### Exercise
Within the data that follows, set down exactly the lines from the one containing "CaBiO2I & I4mm" through the one containing "0.08 m₀ & - \\", both ends included.
--- The records Enclosed Below ---
Simulation summary

Formula & Space group & Case & Theory & Remark & Result & experiment \\
\hline
Cu$_{8}$In$_{6}$Sn$_{6}$BiSb$_{3}$ & Pm & - & r²SCAN & - & mean Sb–neighbor distance (4 nearest neighbors) 2.759 Å; mean Bi–neighbor distance (4 nearest neighbors) 2.846 Å & - \\
MgCd$_{2}$Sc$_{3}$Ta$_{3}$ & Fmm2 & - & PBEsol & - & mean Cd–neighbor distance (12 nearest neighbors) 3.085 Å & - \\
2H-NiBaO3 & P63/mmc, no. 194 & Mo substitutional on Ni, 25% Mo & PBEsol+SOC & - & total spin magnetic moment of the cell 1.997 Bohr magnetons; maximum local spin moment 1.357 Bohr magnetons; max. abs. orbital moment on a single atom 0.113 Bohr magnetons & - \\
TaW$_{3}$S$_{5}$Se$_{3}$ & P1 & - & N12 & - & D(E) averaged from about 0.4 eV below to about 0.4 eV above E$_{F}$ 0.271 states/eV per atom & - \\
YClBr$_{2}$ & C2/m & ultrathin sheet, 1 ML & rVV10 & - & ΔH$_{f}$ -2.23 eV per atom & - \\
CoNiB$_{2}$ & C2/m & - & LAK & - & D(E) averaged from about 0.4 eV below to about 0.4 eV above E$_{F}$ 0.409 states/eV per atom & - \\
Sr$_{3}$Rh$_{7}$Cu$_{2}$ & C2/m & - & r²SCAN & - & D(E) averaged from about 0.4 eV below to about 0.4 eV above E$_{F}$ 1.031 states/eV per atom & - \\
CaBiO2I & I4mm & - & MACE-MPA-0 (machine-learned potential) & - & ΔH$_{f}$ -1.98 eV per atom & - \\
Bi4SSe5 & Cm & - & HSE06+D3 & - & mean Se–neighbor distance (3 nearest neighbors) 2.925 Å & - \\
Cd$_{6}$SO$_{5}$ & R3 & - & r²SCAN & - & electron effective mass 0.08 m₀ & - \\
Zr$_{6}$BiSb & Pm$\bar{3}$ & Cd$_\text{Bi}$ defect, substitution level 1/4 & HSE06 & - & substitutional energy 0.82 eV & - \\
ordered Mg$_{0.5}$Zn$_{0.5}$O (010) surface & Pmc2$_{1}$ & d$_{slab}$ = 16.8 Å & WC & - & calculated E$_{g}$ 1.66 eV & Mg0.5Zn0.5O (alloy, P63mc): band gap = 4.5 eV (film) \\
Cs$_{2}$AgAuCl$_{2}$F$_{4}$ & Fmmm & - & OFR2 & - & calculated E$_{g}$ 0.78 eV & - \\
Ba2N2F & C2/c & - & r²SCAN & - & mean F–neighbor distance (6 nearest neighbors) 2.942 Å & - \\
Sc$_{3}$Ir$_{2}$Cu (110) surface & P4/mmm & d$_{slab}$ = 4.4 Å & BEEF-vdW & doubtful & D(E) averaged from about 0.2 eV below to about 0.2 eV above E$_{F}$ 0.686 states/eV per atom & - \\
Fe$_{3}$NiGa$_{12}$ & Amm2 & - & PBEsol & - & V/N 15.4 A^3/atom & - \\
Hg$_{2}$InSe (110) surface & C2/m & d$_{slab}$ = 3.9 Å & HISS & - & electron affinity 3.77 eV & - \\
TiIrCoAl & P4mm & neutral Co vacancy, 32-atom cell & HSE06 & - & spin polarization around the Fermi energy 75.94 %; maximum local spin moment 1.581 Bohr magnetons & - \\
CaIrNiP2 & I-4m2 & - & HSE06 & doubtful: it includes the strain energy of another functional's geometry & ΔH$_{f}$ -0.84 eV per atom & - \\
Ga5Al3As4Sb4 & Cm & Bi substituting for Sb (site 1 of 4), 1 in 8 & PBEsol+D3(BJ) & - & calculated energy of the lowest unoccupied state relative to the highest occupied state 0.022 eV & - \\
In$_{3}$Se$_{2}$S$_{2}$ (001) surface & C2/m & d$_{slab}$ = 13.3 Å & PET-OMat-S (machine-learned potential) & - & specific surface energy 0.16 J/m2 & - \\
Ir$_{8}$Pt (101) surface & I4/mmm & d$_{slab}$ = 6.9 Å & PBEsol & - & specific surface energy 3.20 J/m2 & - \\
Ti$_{2}$CoPd & P4/mmm & - & EAM (force field) & - & Voigt–Reuss–Hill shear modulus 36.36 GPa; Hill Young's modulus E$_{H}$ 100.1 GPa; elastic stiffness constant C$_{11}$ 176.4 GPa; elastic stiffness constant C$_{12}$ 92.18 GPa; elastic stiffness constant C$_{13}$ 135.0 GPa; elastic stiffness constant C$_{33}$ 156.5 GPa & - \\
YBiV$_{2}$O$_{8}$ & I$\bar{4}$m2 & - & r²SCAN & - & compression modulus 133 GPa & - \\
--- End of Enclosed The records ---
### Output below
CaBiO2I & I4mm & - & MACE-MPA-0 (machine-learned potential) & - & ΔH$_{f}$ -1.98 eV per atom & - \\
Bi4SSe5 & Cm & - & HSE06+D3 & - & mean Se–neighbor distance (3 nearest neighbors) 2.925 Å & - \\
Cd$_{6}$SO$_{5}$ & R3 & - & r²SCAN & - & electron effective mass 0.08 m₀ & - \\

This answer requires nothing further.